In the forum thread about reading a large gzipped CSV file in node.js, what kind of file had actually been loaded from the S3 bucket when the header check error appeared?

EXCERPT TO READ:
--- START ---
Reputation: 4429
I'm trying to read a very large gzipped csv file in node.js. So far, I've been using zlib for this:
file.createReadStream().pipe(zlib.createGunzip()
is the stream I pass to Papa.parse. This works fine for most files, but it fails with a very large gzipped CSV file (250 MB, unzips to 1.2 GB), throwing this error:
Error: incorrect header check
at Zlib.zlibOnError [as onerror] (zlib.js:180:17) {
errno: -3,
code: 'Z_DATA_ERROR'
}
Originally I thought it was the size of the file that caused the error, but now I'm not so sure; maybe it's because the file has been encrypted using a different algorithm. zlib.error: Error -3 while decompressing: incorrect header check suggests passing either -zlib.Z_MAX_WINDOWBITS
or zlib.Z_MAX_WINDOWBITS|16
to correct for that, but I tried it and that's not the problem.
Upvotes: 0
Views: 686
Reputation: 4429
Despite being absolutely sure we had a gzip stream, it turns out we didn't. We got this file from an AWS S3 bucket which contained a lot of versions of this file with different time stamps. For that reason, we selected files based on prefix and loaded only the most recent one.
However, the S3 bucket also contained json files with metadata about these files. It was pure luck that for so long we always got the gzip instead of the json, and recently that luck faltered. So where we always got a gzip file, this time we got a json instead.
The header check error was entirely correct: the file we were looking at was not the gzip file we thought we had, so it didn't have the proper header.
Leaving this answer here instead of removing the question because it's always possible that someone in the future running into this error is absolutely sure they're gunzipping the correct file when they're actually not. Double check which file you're loading.
Upvotes: 1
--- END ---
DATASET CONTENT:
--- START ---
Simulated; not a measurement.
{"formula": "Cu2Sc2Ge4O13", "space_group": "P2_1/m", "property": "effective masses", "method": {"name": "r²SCAN without spin–orbit coupling or phonons, as the bare bands' conductivity masses, averaged over each edge's carriers at 300 K", "program": "The DFT code and BoltzTraP2 26.3.1", "known_error": "We have no test on magnets or on bands as narrow as its electrons' and holes', whose masses depend strongly on the functional, and whose real carriers often hop as small polarons."}, "notes": ["A carrier's mass is the harmonic mean over directions.", "The distance to the next band is the least at one k-point, among the states within 0.1 eV of the edge.", "The moments are held in their order, which a real crystal may have lost at 300 K. Another order, even of nearly the same energy, can halve or double a heavy mass.", "Values are capped at 50 mₑ. A heavier mass is only rough, and the interpolation's noise can make it far too light.", "Coordinates of k are in the reciprocal axes of the conventional cell.", "The remaining notes are on the crystal's structure and ground state.", "r²SCAN can choose the wrong magnetic order, or give one to a crystal that really has none."], "caution": "Some of these results are doubtful; see the notes after them.", "structure": {"cell": {"a": 4.909, "b": 8.733, "c": 12.343, "beta": 95.83}, "sites": [["Cu", "4f", 0.0473, 0.0028, 0.1233], ["Sc", "4f", 0.0472, 0.5607, 0.3723], ["Ge", "2e", 0.3997, 0.25, 0.4856], ["Ge", "2e", 0.5048, 0.25, 0.7682], ["Ge", "2e", 0.6052, 0.25, 0.0071], ["Ge", "2e", 0.6698, 0.25, 0.2473], ["O", "2e", 0.209, 0.25, 0.6773], ["O", "2e", 0.3595, 0.25, 0.894], ["O", "2e", 0.44, 0.25, 0.1269], ["O", "2e", 0.4513, 0.25, 0.3475], ["O", "2e", 0.7111, 0.25, 0.5671], ["O", "4f", 0.1271, 0.585, 0.7495], ["O", "4f", 0.1944, 0.5848, 0.9958], ["O", "4f", 0.21, 0.0821, 0.4959], ["O", "4f", 0.2894, 0.5871, 0.2403]], "relaxed_in": "r²SCAN", "starting_structure": "a measured one from the Crystallography Open Database"}, "values": {"electron_mass_mₑ": "over 50", "electron_masses_by_direction_mₑ": {"along b": 21, "at 4° from a": "over 50", "at 4° from the normal to the ab plane": "over 50"}, "electron_density_of_states_mass_mₑ": 21, "effective_density_of_conduction_states_at_300_K_per_cm3": 2.4e+21, "conduction_bottom_at": "zone-boundary point k = (0.5, 0, −0.5)", "distance_to_the_next_conduction_band_of_its_spin_eV": 0.0, "hole_mass_mₑ": 16, "hole_masses_by_direction_mₑ": {"along a": 8.9, "along b": 15, "normal to the ab plane": "over 50"}, "hole_density_of_states_mass_mₑ": 9.1, "effective_density_of_valence_states_at_300_K_per_cm3": 6.8e+20, "valence_top_at": "Γ", "distance_to_the_next_valence_band_of_its_spin_eV": 0.0}, "ground_state": {"method": "r²SCAN", "program": "dft", "energy_above_hull_meV_per_atom": 16, "magnetic_order": "antiferromagnetic"}, "notes_on_the_results": {"notes": ["Electrons, whose edge lies at the zone-boundary point k = (0.5, 0, −0.5): 21.4 mₑ along b, 160 at 4° from a and 410 at 4° from the normal to the ab plane, with a harmonic mean of 54. Their density-of-states mass, with all bands and valleys, is 20.6 mₑ. At the edge's own wavevector, the next band of its spin lies 0.07 eV higher. Among the states within 0.1 eV of the edge, that vertical distance falls to zero.", "Holes, whose edge lies at Γ: 8.92 mₑ along a, 14.6 along b and 170 normal to the ab plane, with a harmonic mean of 16.1. Their density-of-states mass, with all bands and valleys, is 9.05 mₑ. At the edge's own wavevector, the next band of its spin lies 0.09 eV lower. Among the states within 0.1 eV of the edge, that vertical distance falls to zero.", "The gap of these bands, 1.98 eV, is well under HSE06's, 4.44, but HSE06 can overstate the gaps of such compounds, so either may be the nearer.", "The remaining notes are on the crystal's structure and ground state.", "Without a U, the gap in r²SCAN of a compound with moments on an open d shell can be several times too narrow."]}, "run_times": {"this_property": ["r²SCAN single point with band energies, 8 runs (42 atoms, 72 k-points, spin-polarised): from 70 s (bands at 10 k-points) to 5.0 min (bands at 160 k-points) on 16 vCPUs (AMD EPYC), summing to 28 min.", "BoltzTraP2, band interpolation and Boltzmann transport (42 atoms, 16 bands, 169 irreducible k-points): 6 s on 4 vCPUs (AMD EPYC).", "Together these used 7.3 vCPU-hours."]}}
--- END ---
PROBLEM SOLUTION:
A json file.